## How do I determine goodness of the fit (any curve )when using least square method?

### Raju (view profile)

on 10 Oct 2019
Latest activity Edited by John D'Errico

### John D'Errico (view profile)

on 10 Oct 2019
I am trying to fit my data as,
% %Curve fit
fun = @(p,xdata) p(1).*(1-exp(-xdata./p(2))) + p(3).*(1-exp(-xdata./p(4)));
[pb1,resnorm,residual,exitflag,output,lambda,jacobian] = lsqcurvefit(fun,[500 500 500 500],x,y);
xm=0:max(dose);
y=fun(pb1,xm);
plot(xm,y,'-r');
hold on;
How do I find the goodness of the fit?

### Tags ### Image Analyst (view profile)

on 10 Oct 2019

How about simply taking the sum of the residuals?
residualSum = sum(abs(yFitted - yTraining));

Raju

### Raju (view profile)

on 10 Oct 2019
Did you mean 'resnorm' in the above fit? Could you explain a bit more about what you want to say?

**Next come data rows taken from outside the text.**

When MgZr2N in R3m is calculated with r2SCAN meta-GGA, the volume is 18 Å³ per atom.

When Pd4InGaAl4 in C2/m is calculated with r2SCAN meta-GGA (remark: without LO-TO splitting), the top optical phonon is 334 cm⁻¹.

When BaCaSn3O8 in Cm is calculated with r2SCAN meta-GGA, the mean distance from the Ba site to its 6 nearest neighbours is 2.627 Å.

When Na2HgSiSe4 in I-42m is calculated with TASK, the mean electron mass is 0.74 electron masses.

When Ca4Mg2Te5S in C2/m is calculated with DFT (PBEsol), the volume is 28 Å³ per atom.

When Mg3AsCl3 in Pm-3m is calculated with r2SCAN meta-GGA, the density is 2.880 g/cm³, the mean distance to the nearest neighbour is 2.636 Å, the lattice constant a is 5.273 Å and the mean distance from the Mg site to its 6 nearest neighbours is 2.636 Å.

When Zn3AsCl2I in Pm is calculated with GLLB-SC, the calculated smallest direct gap is 2.279 eV.

When Ag2Zn in I4/mmm ((100) in-plane biaxial strain of +2.4%, no out-of-plane cell relaxation) is calculated with M11-L, the density of states within about 0.2 eV of the Fermi level is 0.300 states/eV per atom and the mean Fermi velocity is 11.14 10⁵ m/s.

We ran r2SCAN meta-GGA on Pb4MgS5 in R-3m (under an applied pressure of 1 GPa) and found that its calculated band gap is 0.5 eV.

When CaF2 in P42/mnm is calculated with HSE06 hybrid DFT, the calculated smallest direct gap is 9.029 eV. In the lab, CaF2 (Fm-3m) shows a smallest direct gap of 12.1 eV (far-UV reflectance).

When MnP-type WP in Pnma (-1% uniaxial strain along [100]) is calculated with r2SCAN meta-GGA, the density of states within about 0.2 eV of the Fermi level is 0.367 states/eV per atom, the energy relative to the unstrained cell is 1.172 meV/atom and the uniaxial stress, positive in tension is -2.597 GPa.

We ran HSE06 hybrid DFT on MoO3 in R-3c and found that its calculated band gap is 1.4 eV. In experiments on MoO3 (α, orthorhombic), the band gap is 3.0 eV (bulk, approximate value).

When O in P42/mnm is calculated with PBEsol+D3(BJ) (remark: doubtful: it relaxed to a cell whose proportions differ from the given one's by over 8%), the calculated band gap is 1.3 eV.

We ran WC on RbAu2PSe4 in I222 and found that its calculated smallest direct gap is 0.705 eV.

When CuAg3Si2Se6 in P1 (under an applied pressure of 1.5 GPa) is calculated with r2SCAN meta-GGA, the lowest optical phonon at the zone centre (negative if imaginary) is 23.61 cm⁻¹.

We ran HSE06 hybrid DFT on ThCr2Si2-type SrCo2Si2 in I4/mmm ((001) plane strained biaxially by -0.5%) (remark: without LO-TO splitting) and found that its top optical phonon is 413 cm⁻¹.

We ran PET-MAD-S 1.6+D3(BJ) (machine-learned potential) on BiRhBr6 in C2 and found that its shear modulus (Hill average) is 7.70 GPa, its Young's modulus (Hill average) is 19.70 GPa and its Poisson's ratio (Hill average) is 0.280.

When Mn3Co4Ge in I4/mmm is calculated with PET-OMat-S (machine-learned potential) (remark: without LO-TO splitting), the top optical phonon is 293 cm⁻¹.

When Cs2AgPbF6 in Fm-3m is calculated with DFT (PBEsol) (remark: without LO-TO splitting), the top optical phonon is 325 cm⁻¹.

When ZrPtPdAu in Pmmm is calculated with HSE06 hybrid DFT (remark: doubtful: it relaxed to a cell whose proportions differ from the given one's by over 8%), the energy of formation is -0.7 eV per atom.

When YTeBr in Pmmn ((001) in-plane biaxial strain of +2%, no out-of-plane cell relaxation) is calculated with GW (G0W0@HSE06), the calculated band gap is 2.8 eV.

When Y2In2GaN5 in R-3m (on the lattice of Sc2In2GaN5) is calculated with DFT (PBEsol), the lowest optical phonon at the zone centre (negative if imaginary) is 86.31 cm⁻¹, the mean electronic relative permittivity is 8.733, the long-wavelength refractive index (mean over directions) is 2.955 and the birefringence (extraordinary less ordinary index) is -0.082.

When Ag2CdGeS4 in I-42m (-1% uniaxial deformation along [100]) is calculated with HSE06 hybrid DFT, the volume is 23 Å³ per atom.

We ran revTPSS on Sr2BN2I in R-3m and found that its mean electron mass is 0.38 electron masses.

Formula	System	Theory	Remark	Result
dissociation of adsorbed BH2OC(CF3)(CHC(CF3)(O)) into adsorbed BHOC(CF3)(CHC(CF3)(O)) and an adsorbed H atom on the (211) surface of Rh	-	harmonic transition-state theory on r2SCAN+rVV10//rev-vdW-DF2	the same calculation in rev-vdW-DF2 missed its lab check on barriers; the slab's lower magnetic state isn't used	base-10 logarithm of the forward reaction rate constant in s⁻¹ at 200 °C 10.9; base-10 logarithm of the forward reaction rate constant in s⁻¹ at 300 °C 11.4; base-10 logarithm of the forward reaction rate constant in s⁻¹ at 400 °C 11.7; log10 of the reverse rate constant in s⁻¹ at 300 °C, per site at unit coverages 7.5; common logarithm of the reaction probability per molecule striking the surface from the gas at 300 °C 0.0
the reaction CNC(CH3)NC* → CNC(CH2)NC* + H* on Co/Si-terminated CoSi(100)	-	harmonic transition-state theory on RPBE//rev-vdW-DF2	-	base-10 logarithm of the forward reaction rate constant in s⁻¹ at 200 °C -2.6; base-10 logarithm of the forward reaction rate constant in s⁻¹ at 300 °C -0.1; base-10 logarithm of the forward reaction rate constant in s⁻¹ at 400 °C 1.7; log10 of the reverse rate constant in s⁻¹ at 300 °C, per site at unit coverages 1.9
the reaction SiHCH3* → SiCH3* + H* on W(110)	-	harmonic transition-state theory on rev-vdW-DF2	this method missed its lab check on barriers	base-10 logarithm of the forward reaction rate constant in s⁻¹ at 200 °C 13.0; base-10 logarithm of the forward reaction rate constant in s⁻¹ at 300 °C 13.0; base-10 logarithm of the forward reaction rate constant in s⁻¹ at 400 °C 13.1; log10 of the reverse rate constant in s⁻¹ at 300 °C, per site at unit coverages 9.3
the reaction CH2OH* → HCHO* + H* on Al/Co-terminated CoAl(110)	-	harmonic transition-state theory on r2SCAN+rVV10//rev-vdW-DF2	the same calculation in rev-vdW-DF2 missed its lab check on barriers; the slab's lower magnetic state isn't used	base-10 logarithm of the forward reaction rate constant in s⁻¹ at 200 °C 6.7; base-10 logarithm of the forward reaction rate constant in s⁻¹ at 300 °C 7.8; base-10 logarithm of the forward reaction rate constant in s⁻¹ at 400 °C 8.7; log10 of the reverse rate constant in s⁻¹ at 300 °C, per site at unit coverages -3.2
loss of one H atom from adsorbed CH2C(CH)CH2 to the surface, forming CH2C(C)CH2* and H*, on Al-terminated RuAl(100)	-	harmonic transition-state theory on r2SCAN+rVV10//rev-vdW-DF2	the same calculation in rev-vdW-DF2 missed its lab check on barriers; the barrier may be too low, as DFT didn't follow the whole path	base-10 logarithm of the forward reaction rate constant in s⁻¹ at 200 °C 0.3; base-10 logarithm of the forward reaction rate constant in s⁻¹ at 300 °C 2.6; base-10 logarithm of the forward reaction rate constant in s⁻¹ at 400 °C 4.1; log10 of the reverse rate constant in s⁻¹ at 300 °C, per site at unit coverages 7.1
RuCl2(CO)2(ads) → RuCl2(CO)(ads) + CO(ads) on N-covered Ru(0001), initial N coverage 5.9 atoms nm⁻²	1.02 nm² cell	harmonic transition-state theory on rev-vdW-DF2	this method missed its lab check on clean surfaces' barriers; the barrier may be too high, as the path starts above the reactants' lowest state; the saddle has no imaginary mode on a rigid slab	base-10 logarithm of the forward reaction rate constant in s⁻¹ at 200 °C 0.9; base-10 logarithm of the forward reaction rate constant in s⁻¹ at 300 °C 2.9; base-10 logarithm of the forward reaction rate constant in s⁻¹ at 400 °C 4.3
*AlH2Cl → *AlHCl + *H over Cu(111)	-	harmonic transition-state theory on RPBE//rev-vdW-DF2	-	base-10 logarithm of the forward reaction rate constant in s⁻¹ at 200 °C 13.0; base-10 logarithm of the forward reaction rate constant in s⁻¹ at 300 °C 12.9; base-10 logarithm of the forward reaction rate constant in s⁻¹ at 400 °C 12.9; log10 of the reverse rate constant in s⁻¹ at 300 °C, per site at unit coverages 11.5; common logarithm of the reaction probability per molecule striking the surface from the gas at 300 °C 0.0
SiCl2F2(a) → SiCl2F(a) + F(a) on NiSi(111)-Ni/Si	-	harmonic transition-state theory on RPBE//rev-vdW-DF2	the saddle is mainly another motion than the bond's breaking; the reactant is unbound in this method, so this means little	base-10 logarithm of the forward reaction rate constant in s⁻¹ at 200 °C 2.7; base-10 logarithm of the forward reaction rate constant in s⁻¹ at 300 °C 4.3; base-10 logarithm of the forward reaction rate constant in s⁻¹ at 400 °C 5.4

DFT results

* a-Y₂O₃–Nb₂O₅–La₂O₃ (62 mol% Y₂O₃, 22 mol% Nb₂O₅, 16 mol% La₂O₃): r²SCAN with HSE06's shift (remark: a learned potential made the glass) theoretical Tauc bandgap Eg 4.50 eV, refractive index at 633 nm 2.068
* a-ZrO₂-SiO₂-Al₂O₃ (molar ratio 89.7:7.2:3.1): r²SCAN with HSE06's shift (remark: a learned potential made the glass) theoretical Tauc bandgap Eg 5.03 eV, refractive index at 633 nm 2.161
* amorphous Si13Ge5Se82: r²SCAN with HSE06's shift (remark: a learned potential made the glass) refractive index at 1550 nm 2.394
* a-Al₂O₃–HfO₂–Ta₂O₅ (28.4 mol% Al₂O₃, 50.7 mol% HfO₂, 20.9 mol% Ta₂O₅): r²SCAN+rVV10 (remark: a learned potential made the glass) density 7.019 g/cm³, E 124 GPa, avg. CN of cations 5.54, mean bond length ⟨d⟩ 1.975 Å, ΔE_form -3.31 eV atom⁻¹
* a-Nb₂O₅–La₂O₃–TiO₂–SiO₂ (50 mol% Nb₂O₅, 13.9 mol% La₂O₃, 19.7 mol% TiO₂, 16.4 mol% SiO₂): r²SCAN with HSE06's shift (remark: a learned potential made the glass) theoretical Tauc bandgap Eg 4.22 eV, refractive index at 633 nm 2.117
* a-ZrO₂-TiO₂ (molar ratio 63:37): r²SCAN+rVV10 (remark: a learned potential made the glass) density 4.927 g/cm³, E 132 GPa, avg. CN of cations 6.19, mean bond length ⟨d⟩ 2.068 Å, ΔE_form -3.53 eV atom⁻¹
* a-GeO₂-HfO₂ (molar ratio 82:18): r²SCAN+rVV10 (remark: a learned potential made the glass) density 4.773 g/cm³, E 60.5 GPa, avg. CN of cations 4.49, mean bond length ⟨d⟩ 1.837 Å, ΔE_form -2.06 eV atom⁻¹
* a-Te₆₄Sb₂₅Ge₁₁: r²SCAN with HSE06's shift (remark: a learned potential made the glass; this method failed a lab check: Tauc gap, between like materials) theoretical Tauc bandgap Eg 0.584 eV
* a-Hf₀.₆₇Si₀.₂₃Al₀.₁O₁.₁₉N₀.₅₁: r2SCAN (remark: a learned potential made the glass) dielectric constant κ (static) 17.3
* amorphous Si65Y35 oxynitride with 27% N: a learned potential density 3.605 g/cm³, number density (ρN) 76.27 atoms/nm³, cation coordination number (average) 4.90
* a-In₂O₃–ZnO–WO₃ (29.9 mol% In₂O₃, 45.5 mol% ZnO, 24.7 mol% WO₃): r2SCAN (remark: a learned potential made the glass) dielectric constant κ (static) 17.5
* a-Si₀.₈₉La₀.₁₁O₁.₃₉N₀.₃₇: r²SCAN+rVV10 (remark: a learned potential made the glass) density 2.981 g/cm³, E 92.8 GPa, avg. CN of cations 4.21, mean bond length ⟨d⟩ 1.789 Å, ΔE_form -2.59 eV atom⁻¹
* a-SnO₂–MgO–In₂O₃–WO₃ (63 mol% SnO₂, 21.7 mol% MgO, 8.7 mol% In₂O₃, 6.5 mol% WO₃): r²SCAN with HSE06's shift (remark: a learned potential made the glass) theoretical Tauc bandgap Eg 2.95 eV, refractive index at 633 nm 2.013
* a-HfO₂-TiO₂-SiO₂ (molar ratio 51:27:22): r2SCAN (remark: a learned potential made the glass) dielectric constant κ (static) 16.6
* amorphous Si73B16Li11 oxide: r2SCAN (remark: a learned potential made the glass) dielectric constant κ (static) 4.20
* amorphous As38In12Te50: r2SCAN (remark: a learned potential made the glass) dielectric constant κ (static) 22.8
* a-SnO₂–ZnO–WO₃ (45 mol% SnO₂, 40 mol% ZnO, 15 mol% WO₃): r2SCAN (remark: a learned potential made the glass) dielectric constant κ (static) 15.8
* amorphous Ge42As22S27Te9: r2SCAN (remark: a learned potential made the glass) dielectric constant κ (static) 17.9
* amorphous Si24Ga17Se59: r²SCAN with HSE06's shift (remark: a learned potential made the glass) refractive index at 1550 nm 2.418
* a-Te₄₃Se₃₀Ga₁₇Ge₁₀: r²SCAN with HSE06's shift (remark: a learned potential made the glass) refractive index at 1550 nm 3.420
* amorphous Ge45As8Se28Te19: r²SCAN with HSE06's shift (remark: a learned potential made the glass; this method failed a lab check: Tauc gap, between like materials) theoretical Tauc bandgap Eg 0.555 eV
* amorphous La89Al11 oxide: r²SCAN+rVV10 (remark: a learned potential made the glass) density 6.001 g/cm³, E 82.7 GPa, avg. CN of cations 6.15, mean bond length ⟨d⟩ 2.408 Å, ΔE_form -3.62 eV atom⁻¹
* Co₈₂B₁₃Cr₅ metallic glass: r2SCAN (remark: a learned potential made the glass) density 8.414 g/cm³, average coordination number 12.3, mean bond length ⟨d⟩ 2.449 Å, ΔE_form 0.0875 eV atom⁻¹
* amorphous As30Ge29Se41: r²SCAN with HSE06's shift (remark: a learned potential made the glass) refractive index at 1550 nm 3.129
* a-Se₇₃Ge₁₆As₁₁: r²SCAN+rVV10 (remark: a learned potential made the glass) density 4.275 g/cm³, E 14.3 GPa, average coordination number 2.43, mean bond length ⟨d⟩ 2.389 Å, ΔE_form -0.0960 eV atom⁻¹
* a-Ta₂O₅-Nb₂O₅ (molar ratio 84:16): r²SCAN+rVV10 (remark: a learned potential made the glass) density 6.925 g/cm³, E 91.8 GPa, avg. CN of cations 5.65, mean bond length ⟨d⟩ 1.956 Å, ΔE_form -3.00 eV atom⁻¹
* a-Se₅₁Ge₂₇As₂₂: r²SCAN with HSE06's shift (remark: a learned potential made the glass) refractive index at 1550 nm 2.909
* a-Al₂O₃-SiO₂-ZrO₂ (molar ratio 66.7:23.3:10): r2SCAN (remark: a learned potential made the glass) dielectric constant κ (static) 8.60
* a-ZrO₂–Nb₂O₅ (83.7 mol% ZrO₂, 16.3 mol% Nb₂O₅): r²SCAN+rVV10 (remark: a learned potential made the glass) density 5.330 g/cm³, E 124 GPa, avg. CN of cations 6.39, mean bond length ⟨d⟩ 2.094 Å, ΔE_form -3.42 eV atom⁻¹
* a-Al₀.₄₆Si₀.₄₂Ca₀.₁₂O₁.₂₆N₀.₂₆: r²SCAN with HSE06's shift (remark: a learned potential made the glass) theoretical Tauc bandgap Eg 5.69 eV, refractive index at 633 nm 1.682
* a-Bi₂O₃–TeO₂ (37.9 mol% Bi₂O₃, 62.1 mol% TeO₂): r²SCAN+rVV10 (remark: a learned potential made the glass) density 7.256 g/cm³, E 45.6 GPa, avg. CN of cations 4.95, mean bond length ⟨d⟩ 2.205 Å, ΔE_form -1.24 eV atom⁻¹
* a-Ta₂O₅–Y₂O₃–HfO₂ (32.8 mol% Ta₂O₅, 27.2 mol% Y₂O₃, 40 mol% HfO₂): r2SCAN (remark: a learned potential made the glass) dielectric constant κ (static) 18.5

Thank you. ### John D'Errico (view profile)

on 10 Oct 2019
Edited by John D'Errico

### John D'Errico (view profile)

on 10 Oct 2019

There are many measures of goodness of fit for a least squares problem. NONE of them are perfect. As well, there are entire graduate level statistics classes that will discuss these things, with large text books for side reading. You will benefit from a text like Draper & Smith.
A measure of goodness of fit is often something like RMSE. Think norm of the residuals. Image Analyst mentions sum of absolute values of errors, but that is just one norm. Perhaps more common is the 2-norm of the residuals, which weights the large residuals more heavily. Large residuals are bad, so the 2-norm MAY be a better measure then th sum of absolute values. (However, if your data is corrupted with outliers, then the sum of absolute values gives relatively less weight to the corrupted data, so it may be better. Only you know what is the case for you.)
Next are measures like R^2. That tells you how much better your model fits the data, compared to a simple constant model. It is a simple measure that can be easily confused, just like any other one number measure. For example, R^2 should never be negative, or greater than 1, right? Well it can, if your model lacks a constant term. (I can't recall at the moment which way R^2 will fail then, but that does not really matter here.) So there are adjusted R^2 measures you can use.
There are tools you can use to determine such measures of fit. For example compute the residuals, then use the norm function. Or compute the mean of the sum of squares of the errors, then take the square root. If you are comparing models with various numbers of parameters, then consider the number of degrees of freedom in your model. So when you compute that mean of the squuared errors, divide by the number of data points, less the number of parameters estimated.
Tools like regress from the stats toolbox can be a big help of course. But many tools (polyfit, or those in the curvefitting toolbox) also provide at least some such measures of fit for you. And there are other measures of goodness of fit, of course.
Anyway, as I said, ALL such measures are flawed. If you look only at a number to tell you if the fit is ok, then you are making a MISTAKE.
My point is, instead of worrying about a measure of goodness of fit, the only measure that matters is inside your own brain. Plot the data. Plot the cuve fit on top. If it looks good enough for your purposes, then who gives a tinker's damn about any measure? Look at the residuals. Are they as small as you need them to be? If not, then you need either a better model or you need better data, and measures be damned. Note that the better model may be impossible to find, if the fundamental problem is too much noise. Do the residuals have a pattern to them, suggesting lack of fit to the model? If so, then you may want to look for a better model. Is the noise homogenous in structure? (If not, then why in the name of god and little green apples are you using least squares for the fit, which presumes an implicit normally distributed, homoscedastic error strucure? At least you need to be using a weighted model, but other fitting schemes may be appropriate.You may need to use a robust scheme to alleviate outliers, etc.) But only you know if any deviations are important to you.
Do you have any idea of what noise you expect to see? If you replicated a data point, how much noise would there be in it? This can help you to decide if you are under-fitting the data or overfitting it. Again, look for patterned residuals, to help you decide if there is significant lack of fit.
So what matters in the end are your goals for the modeling process. What will you do with it in the end? How good does it need to be?
If you learn one thing from my response, it is that no single numeric measure is as good as the one inside your brain.